■ DIRECTIONS FOR THIS TASK ■
Whenever a line in the data contains "reflectance", show that line.

■ SOURCE MATERIAL ■
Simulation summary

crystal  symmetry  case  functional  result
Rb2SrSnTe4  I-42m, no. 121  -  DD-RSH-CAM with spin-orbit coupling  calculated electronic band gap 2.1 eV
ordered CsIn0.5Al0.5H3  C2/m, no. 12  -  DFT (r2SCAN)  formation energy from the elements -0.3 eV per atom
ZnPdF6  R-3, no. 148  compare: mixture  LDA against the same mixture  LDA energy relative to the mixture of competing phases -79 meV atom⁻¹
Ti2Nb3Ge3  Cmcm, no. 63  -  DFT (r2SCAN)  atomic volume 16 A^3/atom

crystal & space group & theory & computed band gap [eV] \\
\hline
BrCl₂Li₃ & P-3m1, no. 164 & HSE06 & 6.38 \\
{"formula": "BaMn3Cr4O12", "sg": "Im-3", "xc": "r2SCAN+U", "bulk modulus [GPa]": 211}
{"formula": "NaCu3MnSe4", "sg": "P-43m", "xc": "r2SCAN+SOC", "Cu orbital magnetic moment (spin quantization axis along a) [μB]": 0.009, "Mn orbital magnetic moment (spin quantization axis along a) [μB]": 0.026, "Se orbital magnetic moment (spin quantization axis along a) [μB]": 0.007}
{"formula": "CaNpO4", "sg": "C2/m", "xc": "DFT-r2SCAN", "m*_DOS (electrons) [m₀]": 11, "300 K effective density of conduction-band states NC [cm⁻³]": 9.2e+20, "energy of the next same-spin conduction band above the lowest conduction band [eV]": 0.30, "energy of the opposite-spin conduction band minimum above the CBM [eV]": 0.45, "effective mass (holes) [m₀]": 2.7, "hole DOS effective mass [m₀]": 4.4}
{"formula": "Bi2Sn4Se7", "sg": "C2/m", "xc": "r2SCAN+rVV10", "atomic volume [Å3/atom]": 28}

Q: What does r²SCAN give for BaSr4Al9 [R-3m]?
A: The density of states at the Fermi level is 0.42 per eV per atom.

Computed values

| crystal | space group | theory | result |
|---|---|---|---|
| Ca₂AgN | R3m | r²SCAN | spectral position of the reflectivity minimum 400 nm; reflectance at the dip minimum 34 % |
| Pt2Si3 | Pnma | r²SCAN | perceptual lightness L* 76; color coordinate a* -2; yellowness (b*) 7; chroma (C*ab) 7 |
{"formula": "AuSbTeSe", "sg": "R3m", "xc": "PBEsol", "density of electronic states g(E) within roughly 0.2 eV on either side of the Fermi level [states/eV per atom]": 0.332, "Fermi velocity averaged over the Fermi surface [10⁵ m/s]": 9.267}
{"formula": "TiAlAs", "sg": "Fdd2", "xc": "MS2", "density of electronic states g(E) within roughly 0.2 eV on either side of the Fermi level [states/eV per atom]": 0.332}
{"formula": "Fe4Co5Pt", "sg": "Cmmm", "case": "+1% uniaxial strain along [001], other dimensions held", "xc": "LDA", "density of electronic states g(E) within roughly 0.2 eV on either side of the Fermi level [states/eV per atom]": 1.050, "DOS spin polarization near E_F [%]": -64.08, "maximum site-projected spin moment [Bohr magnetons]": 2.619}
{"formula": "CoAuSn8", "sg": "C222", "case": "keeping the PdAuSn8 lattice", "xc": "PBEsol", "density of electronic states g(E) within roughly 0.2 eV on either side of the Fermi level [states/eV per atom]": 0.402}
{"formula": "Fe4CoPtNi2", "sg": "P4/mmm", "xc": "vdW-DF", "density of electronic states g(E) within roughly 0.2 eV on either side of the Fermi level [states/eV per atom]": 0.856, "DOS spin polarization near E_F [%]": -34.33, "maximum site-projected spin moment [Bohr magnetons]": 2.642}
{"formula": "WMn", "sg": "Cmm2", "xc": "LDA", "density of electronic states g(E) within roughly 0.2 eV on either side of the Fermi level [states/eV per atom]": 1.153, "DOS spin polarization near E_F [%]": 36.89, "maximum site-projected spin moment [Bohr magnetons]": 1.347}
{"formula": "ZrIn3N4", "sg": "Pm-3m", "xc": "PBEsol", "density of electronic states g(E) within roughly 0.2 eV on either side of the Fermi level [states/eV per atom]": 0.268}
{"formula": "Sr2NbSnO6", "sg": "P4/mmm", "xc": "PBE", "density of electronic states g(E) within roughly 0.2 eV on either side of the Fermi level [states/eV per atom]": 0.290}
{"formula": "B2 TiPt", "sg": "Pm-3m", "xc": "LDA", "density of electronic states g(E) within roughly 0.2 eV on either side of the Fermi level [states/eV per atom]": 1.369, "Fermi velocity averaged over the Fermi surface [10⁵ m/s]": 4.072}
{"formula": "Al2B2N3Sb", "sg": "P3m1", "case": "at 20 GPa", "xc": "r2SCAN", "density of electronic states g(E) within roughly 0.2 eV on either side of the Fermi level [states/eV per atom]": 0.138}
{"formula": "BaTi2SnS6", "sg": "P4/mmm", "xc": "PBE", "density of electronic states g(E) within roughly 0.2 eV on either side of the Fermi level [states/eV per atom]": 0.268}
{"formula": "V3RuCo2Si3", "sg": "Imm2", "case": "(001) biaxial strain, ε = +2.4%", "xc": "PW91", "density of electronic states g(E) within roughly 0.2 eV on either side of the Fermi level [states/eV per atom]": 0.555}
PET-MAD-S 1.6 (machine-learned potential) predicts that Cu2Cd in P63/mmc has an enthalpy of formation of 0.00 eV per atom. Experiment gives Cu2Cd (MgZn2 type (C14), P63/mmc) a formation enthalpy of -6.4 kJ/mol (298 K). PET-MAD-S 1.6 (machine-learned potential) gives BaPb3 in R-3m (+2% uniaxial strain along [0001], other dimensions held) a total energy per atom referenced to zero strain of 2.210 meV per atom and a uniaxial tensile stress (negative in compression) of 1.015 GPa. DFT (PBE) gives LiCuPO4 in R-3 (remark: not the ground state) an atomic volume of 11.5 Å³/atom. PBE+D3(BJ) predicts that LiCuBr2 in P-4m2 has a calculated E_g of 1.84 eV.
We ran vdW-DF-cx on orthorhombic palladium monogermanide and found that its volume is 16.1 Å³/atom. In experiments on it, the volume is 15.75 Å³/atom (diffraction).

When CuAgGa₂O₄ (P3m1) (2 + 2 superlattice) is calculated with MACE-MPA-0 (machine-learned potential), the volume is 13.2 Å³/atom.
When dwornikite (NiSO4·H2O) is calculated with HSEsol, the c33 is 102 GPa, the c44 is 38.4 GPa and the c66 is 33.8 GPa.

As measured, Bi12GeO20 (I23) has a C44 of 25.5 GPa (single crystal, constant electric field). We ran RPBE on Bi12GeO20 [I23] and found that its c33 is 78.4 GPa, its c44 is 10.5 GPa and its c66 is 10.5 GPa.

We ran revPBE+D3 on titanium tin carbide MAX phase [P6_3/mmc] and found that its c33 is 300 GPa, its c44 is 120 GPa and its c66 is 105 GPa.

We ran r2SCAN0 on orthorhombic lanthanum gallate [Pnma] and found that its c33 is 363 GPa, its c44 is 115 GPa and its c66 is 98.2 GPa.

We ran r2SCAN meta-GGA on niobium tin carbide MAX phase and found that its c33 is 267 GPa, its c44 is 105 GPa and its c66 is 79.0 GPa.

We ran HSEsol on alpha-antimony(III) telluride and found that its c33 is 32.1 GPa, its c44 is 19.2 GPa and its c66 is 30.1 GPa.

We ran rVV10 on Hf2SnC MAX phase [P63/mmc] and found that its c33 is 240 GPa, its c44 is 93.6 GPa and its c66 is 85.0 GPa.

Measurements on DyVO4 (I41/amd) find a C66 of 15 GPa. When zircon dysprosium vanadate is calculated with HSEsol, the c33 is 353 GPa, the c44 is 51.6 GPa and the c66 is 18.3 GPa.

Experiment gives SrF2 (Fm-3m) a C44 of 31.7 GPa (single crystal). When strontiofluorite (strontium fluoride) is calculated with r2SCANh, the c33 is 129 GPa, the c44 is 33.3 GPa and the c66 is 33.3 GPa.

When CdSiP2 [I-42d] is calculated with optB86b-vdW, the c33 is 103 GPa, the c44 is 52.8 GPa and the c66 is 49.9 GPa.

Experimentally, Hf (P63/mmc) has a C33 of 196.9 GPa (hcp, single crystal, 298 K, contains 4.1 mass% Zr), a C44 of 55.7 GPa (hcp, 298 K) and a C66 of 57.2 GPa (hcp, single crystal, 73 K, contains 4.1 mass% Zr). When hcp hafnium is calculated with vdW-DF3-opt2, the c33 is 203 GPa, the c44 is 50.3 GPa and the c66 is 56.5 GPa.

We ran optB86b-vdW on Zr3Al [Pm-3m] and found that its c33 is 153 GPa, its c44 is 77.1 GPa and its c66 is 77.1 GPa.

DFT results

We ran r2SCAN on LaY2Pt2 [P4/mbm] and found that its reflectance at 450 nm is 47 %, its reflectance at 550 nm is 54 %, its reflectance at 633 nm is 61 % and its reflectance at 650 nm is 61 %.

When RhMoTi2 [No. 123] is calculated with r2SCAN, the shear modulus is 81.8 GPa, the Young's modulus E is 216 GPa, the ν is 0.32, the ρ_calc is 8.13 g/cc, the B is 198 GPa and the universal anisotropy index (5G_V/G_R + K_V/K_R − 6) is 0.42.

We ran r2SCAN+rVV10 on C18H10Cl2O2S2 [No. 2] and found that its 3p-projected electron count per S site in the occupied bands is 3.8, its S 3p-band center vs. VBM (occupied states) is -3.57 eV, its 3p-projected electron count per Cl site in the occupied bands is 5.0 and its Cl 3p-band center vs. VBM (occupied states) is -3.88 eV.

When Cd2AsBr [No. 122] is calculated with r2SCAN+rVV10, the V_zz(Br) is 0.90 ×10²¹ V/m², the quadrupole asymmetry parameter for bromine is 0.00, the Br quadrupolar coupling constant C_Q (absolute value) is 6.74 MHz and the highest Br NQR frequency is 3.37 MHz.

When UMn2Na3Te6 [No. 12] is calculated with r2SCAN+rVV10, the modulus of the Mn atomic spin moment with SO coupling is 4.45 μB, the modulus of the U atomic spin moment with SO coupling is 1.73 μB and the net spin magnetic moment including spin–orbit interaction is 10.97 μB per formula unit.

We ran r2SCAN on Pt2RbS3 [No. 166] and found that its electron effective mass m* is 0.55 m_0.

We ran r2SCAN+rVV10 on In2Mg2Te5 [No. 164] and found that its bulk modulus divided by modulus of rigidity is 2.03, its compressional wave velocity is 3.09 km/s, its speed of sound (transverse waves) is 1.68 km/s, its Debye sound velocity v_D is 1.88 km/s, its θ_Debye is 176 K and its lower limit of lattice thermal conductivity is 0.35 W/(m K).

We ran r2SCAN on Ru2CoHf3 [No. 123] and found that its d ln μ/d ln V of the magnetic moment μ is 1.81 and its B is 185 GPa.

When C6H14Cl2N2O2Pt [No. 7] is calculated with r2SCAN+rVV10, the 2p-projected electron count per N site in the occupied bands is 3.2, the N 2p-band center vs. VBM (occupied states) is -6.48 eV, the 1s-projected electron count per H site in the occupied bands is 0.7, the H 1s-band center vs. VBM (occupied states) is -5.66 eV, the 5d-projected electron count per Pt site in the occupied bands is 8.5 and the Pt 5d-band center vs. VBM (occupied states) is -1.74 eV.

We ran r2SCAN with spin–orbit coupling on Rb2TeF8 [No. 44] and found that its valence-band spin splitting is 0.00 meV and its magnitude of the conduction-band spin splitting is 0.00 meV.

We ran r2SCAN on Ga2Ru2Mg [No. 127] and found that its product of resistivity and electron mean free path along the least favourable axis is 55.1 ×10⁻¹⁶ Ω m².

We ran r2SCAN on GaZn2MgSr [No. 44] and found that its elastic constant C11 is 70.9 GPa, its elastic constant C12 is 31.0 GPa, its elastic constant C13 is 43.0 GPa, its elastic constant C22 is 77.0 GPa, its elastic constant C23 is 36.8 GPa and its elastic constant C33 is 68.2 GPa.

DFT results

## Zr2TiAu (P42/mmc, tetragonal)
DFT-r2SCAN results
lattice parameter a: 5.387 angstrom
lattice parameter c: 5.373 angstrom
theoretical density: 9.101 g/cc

■ ANSWER SPACE ■
| Ca₂AgN | R3m | r²SCAN | spectral position of the reflectivity minimum 400 nm; reflectance at the dip minimum 34 % |
We ran r2SCAN on LaY2Pt2 [P4/mbm] and found that its reflectance at 450 nm is 47 %, its reflectance at 550 nm is 54 %, its reflectance at 633 nm is 61 % and its reflectance at 650 nm is 61 %.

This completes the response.